12. There is no authority in this country which could prevent us giving effect to the English rule.
13. We are pressed by the decision of a Bench of this Court in the case of Eshan Chundra Safooi v. Nundamoni Dassee I.L.R. 10 Cal. 357. In that case there was no question either of fraud or of negligence. The learned Judges expressed their opinion that the plaintiff might have relieved himself of fraud in one of three ways : First, by' an application to the Court in the suit in which the withdrawal took place; secondly, by a regular suit to set aside the judgment founded upon the withdrawal; or, thirdly, by bringing a fresh suit for the same cause, and setting up the fraud as an answer to the statutory bar. As fraud and negligence are, in our opinion, on the same footing, the plaintiff has the same relief in each case. The only passages in the judgments in Eshan Chundra Safooi's case which can be said to conflict with the proposition of law which we are laying down, are where Sir R. GARTH, C.J., says at p. 365 of the report: 'it is difficult to see why a suit properly brought on behalf of any other person, who cannot act for himself, should be subject (so far as the present question is concerned) to other rules than those which are applicable to suits brought by parties in their own names'; and where Mr.
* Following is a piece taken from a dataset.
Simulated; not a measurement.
{"formula": "ZrCuGeP", "space_group": "P4/nmm", "property": "surface energy and work function", "of": {"face": "(0 0 1)", "terminations": ["2 Cu, with P at 1.59 Å beneath it as cut", "P, with Zr at 0.95 Å beneath it as cut"]}, "method": {"name": "r²SCAN on a slab", "program": "dft", "known_error": "In our r²SCAN tests, work functions were 0.2 eV too low on average and up to 0.7 (37 faces of 16 crystals), and five elements' mean surface energies within 21% of measurement; compounds' are untested."}, "notes": ["The surface stress is rough: in our test on one face of a metal, it went from 0.8 to 1.9 N/m with the mesh and the thickness.", "The cut breaks 30.3 Cu–P (2.41 Å) and 30.3 Zr–Cu (3.12 Å) bonds per nm², for the two new faces together.", "The slab's two sides differ, so its energy and stress are their means, and any pair of numbers is in the order of the terminations.", "The slab is bare and stoichiometric. A learned potential (PET-OMat) chose its cut and starting positions, from which r²SCAN relaxed it, with its middle held. A reconstruction may have been missed, and no other thickness was tried."], "structure": {"origin_choice": 2, "cell": {"a": 3.636, "c": 9.502}, "sites": [["Zr", "2c", 0.25, 0.25, 0.2665], ["Cu", "2a", 0.75, 0.25, 0], ["Ge", "2b", 0.75, 0.25, 0.5], ["P", "2c", 0.25, 0.25, 0.8331]], "relaxed_in": "r²SCAN", "starting_structure": "a calculated one from the Alexandria database", "slab": {"atoms": 16, "thickness_A": 19.0, "surface_cell": {"a": 3.64, "b": 3.64, "gamma": 90.0}}}, "values": {"mean_surface_energy_J_per_m2": 1.63, "work_function_eV": [4.78, 5.29], "mean_tensile_surface_stress_averaged_over_directions_N_per_m": 1.2, "outer_atoms_move_out_from_slab_middle_A": [{"Cu": -0.14}, {"P": -0.13}]}, "ground_state": {"method": "r²SCAN", "program": "dft", "energy_above_hull_meV_per_atom": 22, "magnetic_order": "none"}, "run_times": {"this_property": ["The learned potential PET-OMat, first guess at the structure, which DFT may not use (8 atoms): 7 s on 4 vCPUs (AMD EPYC).", "The learned potential PET-OMat, screening and relaxations of candidate slabs, 3 runs (at most 112 atoms): from 29 s (1 face) to 3.0 min (12 faces) on 16 vCPUs (AMD EPYC), summing to 4.0 min.", "r²SCAN relaxation in a fixed cell, 3 runs (cell with vacuum): from 28 s (24 atoms, 40 k-points, 6 steps) to 53 s (40 atoms, 32 k-points, 5 steps) on 16 vCPUs, summing to 1.9 min.", "r²SCAN single point, 2 runs (cell with vacuum): 22 s (24 atoms, 90 k-points) and 65 s (40 atoms, 55 k-points) on 16 vCPUs (AMD EPYC).", "r²SCAN single point, 4 runs: from 18 s (8 atoms, 1,575 k-points) to 84 s (8 atoms, 1,595 k-points) on 4 vCPUs, summing to 3.9 min.", "Together these used 2.2 vCPU-hours.", "These runs were for 3 cuts of its faces together."]}}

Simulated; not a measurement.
{"formula": "La12Rh6In", "space_group": "Im-3", "property": "plasma frequency and Fermi velocity", "method": {"name": "r²SCAN", "program": "The DFT code and BoltzTraP2 26.3.1", "known_error": "In our tests on 28 metals, its plasma frequencies missed the measured ones by 13% in the median and were mostly too high, most of all in the magnets Fe and FeSn, at 1.7 and 2.6 times the measured."}, "notes": ["BoltzTraP2 interpolated the bands from 433 irreducible k-points. The sums over the Fermi surface are at 300 K, without spin–orbit coupling. The plasma frequency is Drude's, unscreened. All electrons are taken to have one mean free path λ, which isn't calculated. Correlations that make electrons heavier are left out."], "structure": {"cell": {"a": 10.372}, "sites": [["La", "24g", 0, 0.1839, 0.3109], ["Rh", "12e", 0.1384, 0, 0.5], ["In", "2a", 0, 0, 0]], "relaxed_in": "r²SCAN", "starting_structure": "a calculated one from the Alexandria database"}, "values": {"plasma_frequency_eV": 2.26, "rms_fermi_velocity_1e5_m_per_s": 2.5, "resistivity_times_mean_free_path_1e-16_ohm_m2": 25.7}, "ground_state": {"method": "r²SCAN", "program": "dft", "energy_above_hull_meV_per_atom": 19, "magnetic_order": "none"}, "notes_on_the_results": {"notes": ["On their own k-mesh, these sums have 0.92 states per eV and atom at the Fermi level."]}, "run_times": {"this_property": ["r²SCAN single point with band energies, 9 runs (19 atoms, 5×5×5 k-mesh): from 22 s (bands at 35 k-points) to 2.7 min (bands at 320 k-points) on 16 vCPUs, summing to 12 min.", "BoltzTraP2, band interpolation and Boltzmann transport, 5 runs (19 atoms, 11 bands): from 2 s (18 irreducible k-points) to 7 s (433 irreducible k-points) on 4 vCPUs (AMD EPYC), summing to 18 s.", "Together these used 3.3 vCPU-hours."]}}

Justice Cunningham says at p. 368: 'I think we must take it to have been the law that where a minor is represented in the manner sanctioned by the law, and the person so representing him adopts a procedure to which particular consequences attach by the Code, then those consequences affect the minor.'
14. These general propositions were, as appears from the rest of the judgments, subject to the exception of fraud. We have no doubt that, if the question of gross negligence had been in any way before them, their Lordships would have excepted that case also.
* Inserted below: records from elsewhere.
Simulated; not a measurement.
{"formula": "Cu2Mn3O8", "space_group": "C2/m", "property": "effective masses", "method": {"name": "r²SCAN+U without spin–orbit coupling or phonons, as the bare bands' conductivity masses, averaged over each edge's carriers at 300 K", "program": "The DFT code and BoltzTraP2 26.3.1"}, "notes": ["A carrier's mass is the harmonic mean over directions.", "The distance to the next band is the least at one k-point, among the states within 0.1 eV of the edge.", "The moments are held in their order, which a real crystal may have lost at 300 K. Another order, even of nearly the same energy, can halve or double a heavy mass.", "These masses can depend strongly on the U, and with the same U two codes differed by a quarter in one of our tests. Real carriers in such a crystal may hop as small polarons, which are left out.", "The remaining notes are on the crystal's structure and ground state.", "r²SCAN binds monovalent Cu in oxides too weakly against divalent Cu and the metal, by about 0.1 eV for each Cu atom in our test against measurement. So it makes Cu₂O unstable against CuO and Cu, though the real one is stable.", "r²SCAN+U can choose the wrong magnetic order, or give one to a crystal that really has none."], "caution": "Some of these results are doubtful; see the notes after them.", "values": {"electron_mass_mₑ": 4.0, "electron_masses_by_direction_mₑ": {"at 40° from the normal to the ab plane": 2.4, "along b": 3.4, "at 40° from a": 39}, "electron_density_of_states_mass_mₑ": 5.5, "effective_density_of_conduction_states_at_300_K_per_cm3": 3.2e+20, "distance_to_the_next_conduction_band_of_its_spin_eV": 0.09, "hole_mass_mₑ": 8.9, "hole_masses_by_direction_mₑ": {"along b": 6.0, "normal to the bc plane": 7.0, "along c": 34}, "hole_density_of_states_mass_mₑ": 8.3, "effective_density_of_valence_states_at_300_K_per_cm3": 6e+20, "distance_to_the_next_valence_band_of_its_spin_eV": 0.14}, "structure": {"cell": {"a": 9.599, "b": 5.636, "c": 4.934, "beta": 100.83}, "sites": [["Cu", "4i", 0.2825, 0, 0.9331], ["Mn", "2a", 0, 0, 0], ["Mn", "4h", 0, 0.258, 0.5], ["O", "4i", 0.1006, 0, 0.362], ["O", "4i", 0.3973, 0, 0.6155], ["O", "8j", 0.1193, 0.2283, 0.8639]], "relaxed_in": "r²SCAN+U (U = 1.7 eV on Mn)", "starting_structure": "a measured one from the Crystallography Open Database"}, "ground_state": {"method": "r²SCAN+U", "program": "dft", "energy_above_hull_meV_per_atom": 12, "magnetic_order": "antiferromagnetic", "kind_of_order_is_decided_in_this_method": false}, "notes_on_the_results": {"notes": ["HSE06 puts a band edge in another valley, so the masses may differ from these.", "The gap of these bands, 0.77 eV, is well under HSE06's, 2.87, but HSE06 can overstate the gaps of such compounds, so either may be the nearer.", "The magnetic cell is twice as large as the crystal's primitive cell. That folds the bands, so the next band can be the same one, brought from another wavevector.", "The remaining notes are on the crystal's structure and ground state.", "The magnetic order is undecided, since the states that were compared may fill their orbitals differently.", "The crystal has moments on Cu, which has no U, and in our tests on such compounds the gap in r²SCAN+U was typically a third of HSE06's."], "on_the_method": {"known_error": "We have no test on magnets or on bands as narrow as its electrons' and holes', whose masses depend strongly on the functional and the U, and whose real carriers often hop as small polarons."}}, "run_times": {"this_property": ["r²SCAN+U single point with band energies, 5 runs (26 atoms, 168 k-points, spin-polarised): from 48 s (bands at 66 k-points) to 3.9 min (bands at 320 k-points) on 16 vCPUs, summing to 9.0 min.", "BoltzTraP2, band interpolation and Boltzmann transport (26 atoms, 10 bands, 584 irreducible k-points): 9 s on 4 vCPUs (AMD EPYC).", "Together these used 2.4 vCPU-hours."]}}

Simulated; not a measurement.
{"formula": "MgHf2Zr", "space_group": "P4/mmm", "property": "Bader charges", "method": {"name": "r²SCAN, with Bader's analysis of the density", "program": "our DFT code", "known_error": "In our tests on over 100 crystals, our DFT code's and VASP's mean charges of an element differed by 0.01 e in the median, and by about 0.3 e at most, in perchlorates, where our DFT code's match a calculation with all the electrons."}, "notes": ["A Bader charge is not an oxidation state: in a salt it's usually smaller, and in an alloy it also counts how the atoms share the space.", "Our own script averages the atoms' charges, and gives any maximum of the density on a bond between two like atoms of a non-metal or metalloid to those atoms.", "Electrons between the atoms, as in an electride, count as an atom's unless the density has a maximum there.", "The values leave out spin–orbit coupling."], "values": {"mean_charges_e": {"Mg": 1.26, "Hf": -0.92, "Zr": 0.57}, "mean_basin_volumes_Å3": {"Mg": 8.7, "Hf": 31.3, "Zr": 18.8}}, "structure": {"cell": {"a": 3.137, "c": 9.158}, "sites": [["Mg", "1a", 0, 0, 0], ["Hf", "2h", 0.5, 0.5, 0.2567], ["Zr", "1b", 0, 0, 0.5]], "relaxed_in": "r²SCAN", "starting_structure": "a calculated one from the Alexandria database"}, "ground_state": {"method": "r²SCAN", "program": "our DFT code", "energy_above_hull_meV_per_atom": 93, "magnetic_order": "none"}, "run_times": {"this_property": ["Our DFT code, r²SCAN single point with Bader charges (4 atoms, 2,250 k-points): 49 s on 4 vCPUs (Intel Xeon)."]}}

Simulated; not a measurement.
{"formula": "TbGaTeO6", "space_group": "P312", "property": "effective masses", "method": {"name": "r²SCAN without spin–orbit coupling or phonons, as the bare bands' conductivity masses, averaged over each edge's carriers at 300 K", "program": "Our DFT code and BoltzTraP2 26.3.1"}, "notes": ["A carrier's mass is the harmonic mean over directions.", "The distance to the next band is the least at one k-point, among the states within 0.1 eV of the edge.", "Real 4f levels, which are left out, can lie within the gap, and then take the place of a band edge.", "Coordinates of k are in the reciprocal axes of the conventional cell.", "The remaining notes are on the crystal's structure and ground state.", "Tb is calculated as trivalent, with its 4f electrons held in the core, so their moment and levels are left out. Its PAW file is pslibrary's, regenerated with an added f projector that was set by agreement with VASP.", "Tb's filled 4f level can really lie above the anions' bands, and narrow the gap greatly.", "The gap in r²SCAN is usually too narrow, unless a real 4f level lies inside it.", "The ground state's values with spin–orbit coupling are our DFT code's without it, plus the changes that VASP finds in r²SCAN, since our DFT code can't add it with our PAW files that hold 4f electrons in the core."], "caution": "Some of these results are doubtful; see the notes after them.", "structure": {"cell": {"a": 5.104, "c": 4.92}, "sites": [["Tb", "1a", 0, 0, 0], ["Ga", "1d", "1/3", "2/3", 0.5], ["Te", "1f", "2/3", "1/3", 0.5], ["O", "6l", 0.3673, 0.0084, 0.7185]], "relaxed_in": "r²SCAN", "starting_structure": "a calculated one from the Alexandria database"}, "values": {"electron_mass_mₑ": 0.48, "electron_masses_by_direction_mₑ": {"in the ab plane": 0.47, "along c": 0.51}, "electron_density_of_states_mass_mₑ": 0.47, "effective_density_of_conduction_states_at_300_K_per_cm3": 8e+18, "conduction_bottom_at": "Γ", "distance_to_the_next_conduction_band_eV": 3.15, "hole_mass_mₑ": 5.6, "hole_masses_by_direction_mₑ": {"in the ab plane": 7.4, "along c": 3.7}, "hole_density_of_states_mass_mₑ": 14, "effective_density_of_valence_states_at_300_K_per_cm3": 1.3e+21, "valence_top_at": "near k = (0.29, 0, 0)", "distance_to_the_next_valence_band_eV": 0.03}, "ground_state": {"method": "r²SCAN", "program": "our DFT code", "energy_above_hull_meV_per_atom": 0, "magnetic_order_without_4f_moments": "none"}, "notes_on_the_results": {"on_the_method": {"known_error": "We have no test on bands as narrow as its holes', whose masses depend strongly on the functional, and whose real carriers often hop as small polarons."}}, "run_times": {"this_property": ["Our DFT code, r²SCAN single point with band energies, 2 runs (9 atoms, 96 k-points): 9 s (bands at 70 k-points) and 11 s (bands at 29 k-points) on 4 vCPUs (Intel Xeon).", "Our DFT code, r²SCAN single point with band energies, 3 runs (9 atoms, 96 k-points): from 10 s (bands at 320 k-points) to 16 s (bands at 291 k-points) on 16 vCPUs (Intel Xeon), summing to 41 s.", "BoltzTraP2, band interpolation and Boltzmann transport (9 atoms, 5 bands, 350 irreducible k-points): 7 s on 4 vCPUs (AMD EPYC).", "Together these used 13 vCPU-minutes."]}}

15. There is an authority which to some extent supports the view which we have taken in this case. In the case of Koilash Chunder Sirkar v. Gooroo Churn Sirkar 3 W.R. 46 the Judges say this: 'There remains the special appeal of Koilash Chunder, and on this point we think that the Judge was clearly wrong. He threw out a certain portion of the claim on the ground that it ought to have been included in the original suit brought by Goluck Monee; and that as it was not so included, Koilash, the son, was barred by Section 7 of Act VIII of 1859 from preferring it. On this we observe that when Goluck Monee instituted the suit on behalf of Koilash, the latter was a minor, and there is no law which prevents a minor when he comes of age, suing in his own name for anything that his guardian, either through ignorance or negligence, has omitted to prosecute. If this were the law no minor would be safe, and we do not see how Koilash, when he attained majority, was debarred from claiming, and that in the suit originally instituted by his guardian, such property as that guardian had omitted in the schedule of the plaint.'
16. Section 7 of Act VIII of 1859 corresponds with the first part of Section 43 of the present Code, and is as much a statutory bar as is Section 103; so if negligence gets rid of the statutory bar under Section 43, it equally gets rid of the one imposed by Section 103.
17. In our opinion, the view of the Court below is right. We dismiss this appeal with costs.